52 / 4 = 13 in each.
This is obviously not the case, but the test will determine whether the differences are significant.
Formula is below:
X2 = Sum of (O-E)2 / E
O = observed frequency E = expected frequency
Corrie Data is set out as in table below. No 0 or E value should fall below 5.
|
|
0-89 | 90-179 | 180-269 | 270-359 | TOTAL |
| 0 | 30 | 5 | 6 | 11 | 52 |
| E | 13 | 13 | 13 | 13 | 52 |
| 0-E | 17 | -8 | -7 | -2 |
|
| (O-E)2 | 289 | 64 | 49 | 4 |
|
| (0-E)2/ E | 22.23 | 4.92 | 3.77 | 0.31 | 31.23 |
The value is 31.23
Has to be checked with significance tables.
Need to determine what are called the degrees of freedom.
This relates to the size of the sample, and is n-1 = 3.
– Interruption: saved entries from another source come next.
Simulation summary

DFT-PBE predicts that a sheet of PbO (on the lattice of SnO) has an electron affinity (EA) of 1.84 eV.
MACE-MPA-0 (machine-learned potential) gives rock-salt HgTe [Fm-3m] (started as P3121) (remark: doubtful: the cell's symmetry or starting geometry may have kept it from a lower structure) a Hill-averaged shear modulus GH of 13.95 GPa, an aggregate Young's modulus Y (VRH) of 37.93 GPa, a c11 of 68.03 GPa, a c12 of 33.56 GPa and a c44 of 12.10 GPa. In the lab, HgTe (F-43m) shows a shear modulus of 14.7 GPa and a Young's modulus of 39.4 GPa (290 K, Hill average from single-crystal stiffnesses).
DFT-PBEsol gives MgCdB2C2 [Pmm2] an E_form of 0.31 eV per atom.
DFT-PBE predicts that Sm2Ni3Sn [P63/mmc] has an atomic volume of 18.1 Å^3/atom.
SevenNet-l3i5 (machine-learned potential) predicts that scandium copper aluminum oxide (ScCu2AlO4) [C2/m] (under biaxial strain of +1.5% in the (001) plane) has a strain energy per atom of 4.600 meV/atom and a mean biaxial stress (tension positive) of 4.208 GPa.
optB88-vdW gives barium zirconium ruthenium oxide (Ba2ZrRuO6) [Fm-3m] (remark: doubtful: it includes the strain energy of another functional's geometry) an E_form of -2.96 eV per atom.
PET-OMat-S (machine-learned potential) predicts that rock-salt GeC [Fm-3m] (-1.5% biaxial strain in the (001) plane) has an atomic volume of 10.3 Å^3/atom.
PET-OMat-S (machine-learned potential) gives IrNi3GeSi3 [Pm] a lowest zone-center optical phonon frequency (negative if imaginary) of 115.3 cm⁻¹.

Computed values

Within DFT-r2SCAN, TiCoNiGe (I-4m2) is found to have a volume of 12.3 Å³/atom.

Within DFT-r2SCAN, CsSb4F13 (I-4) is found to have a volume of 17.4 Å³/atom. Experiment gives CsSb4F13 (I4/m) a volume of 17.51 Å³/atom (diffraction).

tetragonal Fe7Al (I4/mmm, #139) was studied in DFT-r2SCAN, where its volume equals 11.9 Å³/atom.

Within DFT-r2SCAN, AcReO4F2 (P1) is found to have a volume of 17.5 Å³/atom.

Within DFT-r2SCAN, tetragonal Hf4CoGe (I422, #97) is found to have a volume of 18.6 Å³/atom.

InPuSn2Cl8 (P-1) was studied in r2SCAN+rVV10, where its volume equals 30.2 Å³/atom.

GaAlSn (P21/m) was studied in DFT-r2SCAN, where its volume equals 21.1 Å³/atom.

Within DFT-r2SCAN, rhombohedral Rb2CdP2O6 (R-3m, #166) is found to have a volume of 15.1 Å³/atom.

tetragonal LaRhPtAs2 (P4/nmm, #129) was studied in DFT-r2SCAN, where its volume equals 19.3 Å³/atom.

Within DFT-r2SCAN, rhombohedral MgGa12Al6 (R-3m, #166) is found to have a volume of 18.4 Å³/atom.

Within r2SCAN+U, MgFe2(PO4)2 (C2/c) is found to have a volume of 11.5 Å³/atom.

Within DFT-r2SCAN, Sr2Pt4InSn3 (P-4m2) is found to have a volume of 23.2 Å³/atom.

trigonal Tl2Rh2SnS6 (P-31m, #162) was studied in DFT-r2SCAN, where its volume equals 23.4 Å³/atom.

Within DFT-r2SCAN, orthorhombic SrZn5 (Cmcm, #63) is found to have a volume of 18.7 Å³/atom. In the lab, SrZn5 (Pnma) shows a volume of 19.59 Å³/atom (diffraction).

Within r2SCAN+U, orthorhombic CsNpNbO6 (Imma, #74) is found to have a volume of 17.2 Å³/atom.

Within DFT-r2SCAN, hexagonal Y2Co3Si (P63/mmc, #194) is found to have a volume of 16.0 Å³/atom.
Task: estimate the DD-PBE0 on HSE06 geometries result for interstitial C next to interstitial C in C [Fd-3m] (charge +1, spin 1/2, about C2h symmetry, nucleus: C with 4 C at 1.51 to 1.55 Å, 2.13 Å from the atom with the most spin, mean of 4 alike).
Answer: isotropic ¹³C hyperfine coupling a 31.3 MHz, axial ¹³C hyperfine coupling b (A∥ = a + 2b) 4.11 MHz and net spin on the atom (in its Voronoi cell) 0.030 electrons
First-principles data

Formula & Space group & Case & Theory & Remark & Result & measured \\
\hline
Sn3S2Se4 & - & sheet & DFT-PBEsol & - & average electron effective mass 0.33 m0 & - \\
RuIr & P-6m2 & - & PET-OMAD-S (machine-learned potential) & - & atomic volume 14 Å³/atom & - \\
BiSbSeTe$_{2}$ & R3m, rhombohedral & - & PBE+D3(BJ) & - & single-crystal elastic constant C44 31.72 GPa; Poisson's ratio (Voigt–Reuss–Hill average) 0.240 & - \\
AlB$_{2}$In$_{3}$N$_{6}$ & P31m, trigonal & - & DFT-PBE & - & crystal density 5.762 g/cc; average distance from each atom to its closest neighbor 1.771 Å; a-axis lattice constant 5.470 Å; unit cell dimension c 5.305 Å; mean interatomic distance between aluminum and its 4 nearest neighbouring atoms 2.028 Å; mean interatomic distance between boron and its 4 nearest neighbouring atoms 1.731 Å & - \\
Sc2AlRu & P4/mmm & - & DFT-PBE & - & calculated E$_{g}$ 0.0 eV & - \\
L21 GeMnNi$_{2}$ & - & (110) facet, 8.2 Å slab & DFT-PBE & - & electronic DOS in a window of about ±0.2 eV centered on the Fermi energy 0.663 states/eV per atom; DOS spin polarization near E$_{F}$ -21.96 %; largest atomic spin magnetic moment 3.736 μB & - \\
rutile vanadium(IV) oxide & P4$_{2}$/mnm, tetragonal & - & DFT-PBEsol & - & E$_{f}$ -2.4 eV/atom & formation enthalpy = -713 kJ/mol (tetragonal) \\
FPSbTl & R3m, rhombohedral & Pb$_{\mathrm{Sb}}$, 1 out of 7 & DFT-PBE & - & a-axis lattice constant 3.923 Å; unit cell dimension c 22.25 Å; average distance from the dopant site to its 3 nearest neighbors 2.862 Å; volumetric strain based on volume per atom -4.330 % & - \\
AuCuSn$_{2}$ & P3m1, trigonal & neutral Cu$_{\mathrm{Sn}}$ (site 4 of 6), 36 atoms per supercell & PBE+D3(BJ) & - & electronic DOS in a window of about ±0.4 eV centered on the Fermi energy 0.355 states/eV per atom & - \\
KAgSb2S4 & C2 & (100) surface, 13.6 Å film & DFT-PBEsol & - & calculated E$_{g}$ 1.2 eV & - \\
rock-salt titanium mononitride & Fm$\bar{3}$m, cubic & (001) facet, 14.9 Å slab & WC & - & work function φ 3.0 eV & TiN (Fm-3m): work function = 3.74 eV (approximate value) \\
MgHgSe2 & R3m & As substituting for Se (next to 1 Hg and 3 Mg), 25% As & DFT-PBEsol & - & calculated energy gap between occupied and unoccupied states 0.000 eV & - \\
Ti2AlC MAX phase & P63/mmc & (11-20) surface, 7.7 Å film & DFT-PBE & - & work function φ 3.2 eV & - \\
thortveitite-type magnesium diarsenate & - & (110) facet, 5.1 Å slab & DFT-PBEsol & - & calculated smallest valence-to-conduction band gap at the same k-point 3.431 eV & - \\
CGe$_{2}$Si$_{3}$ & I$\bar{4}$m2, tetragonal & neutral Si$_{\mathrm{Ge}}$, 30-atom supercell, elemental reference states & PET-MAD-S 1.6 (machine-learned potential) & - & ΔE$_{f}$ -0.4 eV & - \\
Ca$_{2}$P$_{2}$Zn & I4/mmm, tetragonal & Ag$_{\mathrm{Ca}}$, 1 out of 10 & DFT-PBEsol & - & ΔE$_{sub}$ 3.4 eV & - \\
zinc tin nitride (ZnSnN$_{2}$) & P3m1, trigonal & (11$\bar{2}$0) facet, 6.8 Å slab & DFT-PBEsol & - & surface energy γ 1.3 J/m² & - \\
GaBNP & P-6m2 & - & HSE06@PBE & - & calculated largest E$_{g}$ near the Fermi energy 0.636 eV; calculated energy gap between occupied and unoccupied states 0.636 eV & - \\
GaAlSbAs & P3m1 & - & DFT (r2SCAN) & - & calculated E$_{g}$ 0.7 eV & - \\
CNTi$_{2}$ & P$\bar{3}$m1, trigonal & Hf$_{\mathrm{Ti}}$, 5.56% Hf doping & DFT-PBE & - & a-axis lattice constant 3.003 Å; unit cell dimension c 5.167 Å; average distance from the dopant site to its 6 nearest neighbors 2.216 Å; volumetric strain based on volume per atom 1.402 % & - \\
zinc-blende carborundum & - & (110) facet, d$_{slab}$ = 4.6 Å, hydrogen termination & DFT-PBE & - & ionization potential (IP) 5.2 eV & - \\
HfIr$_{3}$ & - & (111) surface slab, film thickness ~9 Å & revPBE & - & electronic DOS in a window of about ±0.2 eV centered on the Fermi energy 1.063 states/eV per atom & - \\
AlBMo & C2/c, monoclinic & - & DFT (r2SCAN) & - & electronic DOS in a window of about ±0.4 eV centered on the Fermi energy 0.211 states/eV per atom & - \\
trirutile-type lithium hexafluorotitanate & - & (001) facet, 18.1 Å slab & hybrid DFT (HSE06) & - & calculated smallest valence-to-conduction band gap at the same k-point 6.713 eV & - \\
galena (lead sulphide) & Fm$\bar{3}$m, cubic & - & DFT-PBEsol & - & a-axis lattice constant 5.901 Å & a = 5.94 Å (300 K) \\
GeNi$_{2}$Si & P2$_{1}$, monoclinic & (001) facet, 4.6 Å slab & PET-OMat-S (machine-learned potential) & - & surface energy γ 0.6 J/m² & - \\
In2Al3As5 & Cm & neutral In vacancy, 30-atom cell, from the pure elements & DFT-PBEsol & - & ΔE$_{f}$ 3.4 eV & - \\
HfO$_{6}$Sr$_{2}$Ti & P4mm, tetragonal & - & DFT-PBEsol & - & E$_{f}$ -3.4 eV/atom & - \\
Cu3FeSb2 & P4mm & - & MACE-MPA-0 (machine-learned potential) & - & atomic volume 16 Å³/atom & - \\
AlBP$_{2}$ & P3m1, trigonal & Si$_{\mathrm{B}}$ (site 3 of 3), 1 out of 9 & DFT (r2SCAN) & doubtful & total spin magnetic moment of the cell 0.488 μB; largest atomic spin magnetic moment 0.039 μB & - \\
lithium indium ditelluride (LiInTe$_{2}$) & P3m1, trigonal & - & PET-OMat-S (machine-learned potential) & without LO-TO splitting & highest optical phonon frequency at Γ 348 1/cm & - \\
C$_{2}$SiTi & P6$_{3}$mc, hexagonal & (11$\bar{2}$0) facet, 6.3 Å slab & PET-OMat-S (machine-learned potential) & - & surface energy γ 1.7 J/m² & - \\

For 3 d.o.f, value is 7.82 at the 5% significance level.
It is 11.34 at 1% level.
Since our value is greater than the value on the table we can reject the null hypothesis: there is less than 1% chance of the corrie orientation being random: there is some preferred orientation.
The example above tests one set of data against a theoretical frequency distribution. The 2nd use of Chi-squared is to compare 2 or more sets of data. This involves the production of a contingency table.
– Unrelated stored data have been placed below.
First-principles data

Crystal, Space group, Case, Theory, Result, experiment
Tl₂HgSiTe₄, No. 121, -, r²SCAN+rVV10, volume per atom 31.4 Å³ per atom, -
Ca3SbBO3, P63/mmc, -, DFT (r2SCAN), calculated density 3.43 g cm⁻³; ΔE vs. competing phases -42 meV atom⁻¹; cohesive energy of the solid 5.54 eV/atom, -
Cu₂SiTe₃, No. 9, -, r²SCAN+rVV10, shear modulus 29 GPa; Young's modulus 75 GPa, -
Sr₄Ni₃O₉, No. 150, -, DFT (r2SCAN), E_f -2.13 eV/atom, -
In₄Sn₃O₁₂, No. 2, -, r²SCAN+rVV10, shear modulus 70 GPa; Young's modulus 188 GPa, -
Cu2Sb-type MnAlGe, P4/nmm, -, PBEsol+DMFT at 600 K with a fixed double counting, share of the density of states projected onto magnetic ions at the poorer gap edge in dynamical mean-field theory (0 if there is no gap or a wide band sets it) 0.00 %; average long-lived magnetic moment of the Mn atoms from DMFT 2.15 μB, -
ordered InTe₀.₅Se₀.₅, No. 187, -, "HSE06, with r²SCAN's spin-orbit correction", calculated absorber band gap in the cell 0.61 eV, -
La₃Mn₄Sn₄, No. 71, "u: 6.0, double counting: following, bands: r2scan, kelvin: 600", "r²SCAN+DMFT at 600 K with U = 6 eV, paramagnetic", DMFT spectral gap in the paramagnetic state 0.0 eV; maximum single-axis long-lived local moment of the paramagnetic phase from DMFT 4.49 μB; largest instantaneous local magnetic moment along one axis from DMFT 4.56 μB, -
CaLaPt8B2, P6/mmm, -, DFT (r2SCAN), E_f -0.85 eV/atom, -
beta-Ti₃Au, -, -, DFT (r2SCAN), maximum atomic magnetic moment μ_max 0.28 μB; magnetization 0.00 T; spin polarization ratio at the Fermi energy (absolute value) 0.00 %; E(lowest non-FM order) − E(FM) -4 meV per magnetic atom, -
Zn₂CrN₃(110) surface, No. 36, -, DFT (r2SCAN), surface formation energy 1.59 J m-2, -
ScTi₂N₂, No. 71, -, "r²SCAN+DMFT at 600 K, paramagnetic", mass renormalisation factor within DMFT 1.13; instantaneous local moment (DFT+DMFT) 1.472 μB; DMFT spectral gap in the paramagnetic state 0.0 eV, -
K₃BAs₂, No. 15, -, diffusion Monte Carlo on cohesion (with LDA's fixed nodes), diffusion Monte Carlo cohesive energy 2.93 eV/atom, -
SrZnSnSe₄(100) surface, No. 40, -, r²SCAN+rVV10, surface formation energy 0.53 J m-2, -
MnFe₂Co₃, No. 164, -, DFT (r2SCAN), maximum atomic magnetic moment μ_max 3.26 μB; magnetization 2.36 T; spin polarization ratio at the Fermi energy (absolute value) 78 %; E(lowest non-FM order) − E(FM) 210 meV per magnetic atom, -
ordered Mg₀.₈Zn₀.₂Se, No. 160, -, "HSE06, with r²SCAN's spin-orbit correction", calculated absorber band gap in the cell 3.05 eV, -
NaCu2NbS4, Ama2, -, r²SCANh, calculated band-gap energy 2.61 eV, -
HoNiAl₂, No. 63, -, DFT (r2SCAN), shear modulus 64.9 GPa; Young's modulus 160 GPa, -
chalcopyrite-type CuPN₂, -, -, hybrid DFT (HSE06), calculated band-gap energy 3.29 eV, -
CsCuCoF6, C2/c, -, DFT (r2SCAN), net magnetic moment μ 0.00 Bohr magnetons per atom, -
titanium carbosilicide (Ti₃SiC₂), No. 194, (101̄0)-oriented surface, DFT (r2SCAN), WF 4.01 eV, Ti3SiC2 (P63/mmc): work function = 5.07 eV
BaLa₃MgAlO₈, No. 26, -, hybrid DFT (HSE06), net magnetic moment μ 0.00 Bohr magnetons per atom, -
pyrochlore-type scandium pyrosilicate, -, -, hybrid DFT (HSE06), calculated band-gap energy 5.71 eV, -
rutile nickelous fluoride, No. 136, -, r²SCAN+U, calculated density 4.81 g cm⁻³; ΔE vs. competing phases -665 meV atom⁻¹, density = 4.7 g/cm³ (tetragonal)
V2OsC, P63/mmc, (10-11) surface, DFT (r2SCAN), surface formation energy 2.91 J m-2, -
FeAl₂Si₂, No. 12, -, DFT (r2SCAN), net magnetic moment μ 0.00 Bohr magnetons per atom, -
La₃BeCrS₇, No. 173, -, the calculation of canting by spin-orbit coupling (symmetry alone), canting angle 0.00 °; weak ferromagnetic moment per magnetic atom 0.000 μB; spontaneous weak-ferromagnetic magnetisation μ_0M 0 mT, -
strontium metavanadate (SrV₂O₆), No. 60, -, hybrid DFT (HSE06), calculated minimum direct band gap 3.62 eV; calculated density 4.26 g cm⁻³; ΔE vs. competing phases 56 meV atom⁻¹, -
Hf2Ta2Al3, P6/mmm, -, DFT (r2SCAN), E_f -0.41 eV/atom, -
Ti5Fe4Sb4, R3m, -, DFT (r2SCAN), incompressibility 105 GPa, -
calcium tetraboride (CaB₄), No. 127, (201)-oriented surface, DFT (r2SCAN), surface formation energy 1.84 J m-2, -
BaTiN₂, No. 129, -, AFQMC on the volume (with the RPA's size correction), bulk modulus K calculated with AFQMC 98.7 GPa; V0 (AFQMC) 15.91 Å³ per atom; AFQMC volume correction -0.3 %, -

For example: here is some humidity data of 2 stations: one near the sea and one far away.
| Relative humidity % | Near sea | Away from sea |
|
| 50-55 | 6 | 35 | 41 |
| 56-60 | 17 | 16 | 33 |
| 61-65 | 26 | 3 | 29 |
|
|
49 | 54 | 103 |
Note data is grouped. Sample size must be at least 20. There must be at least 1 observation in each class.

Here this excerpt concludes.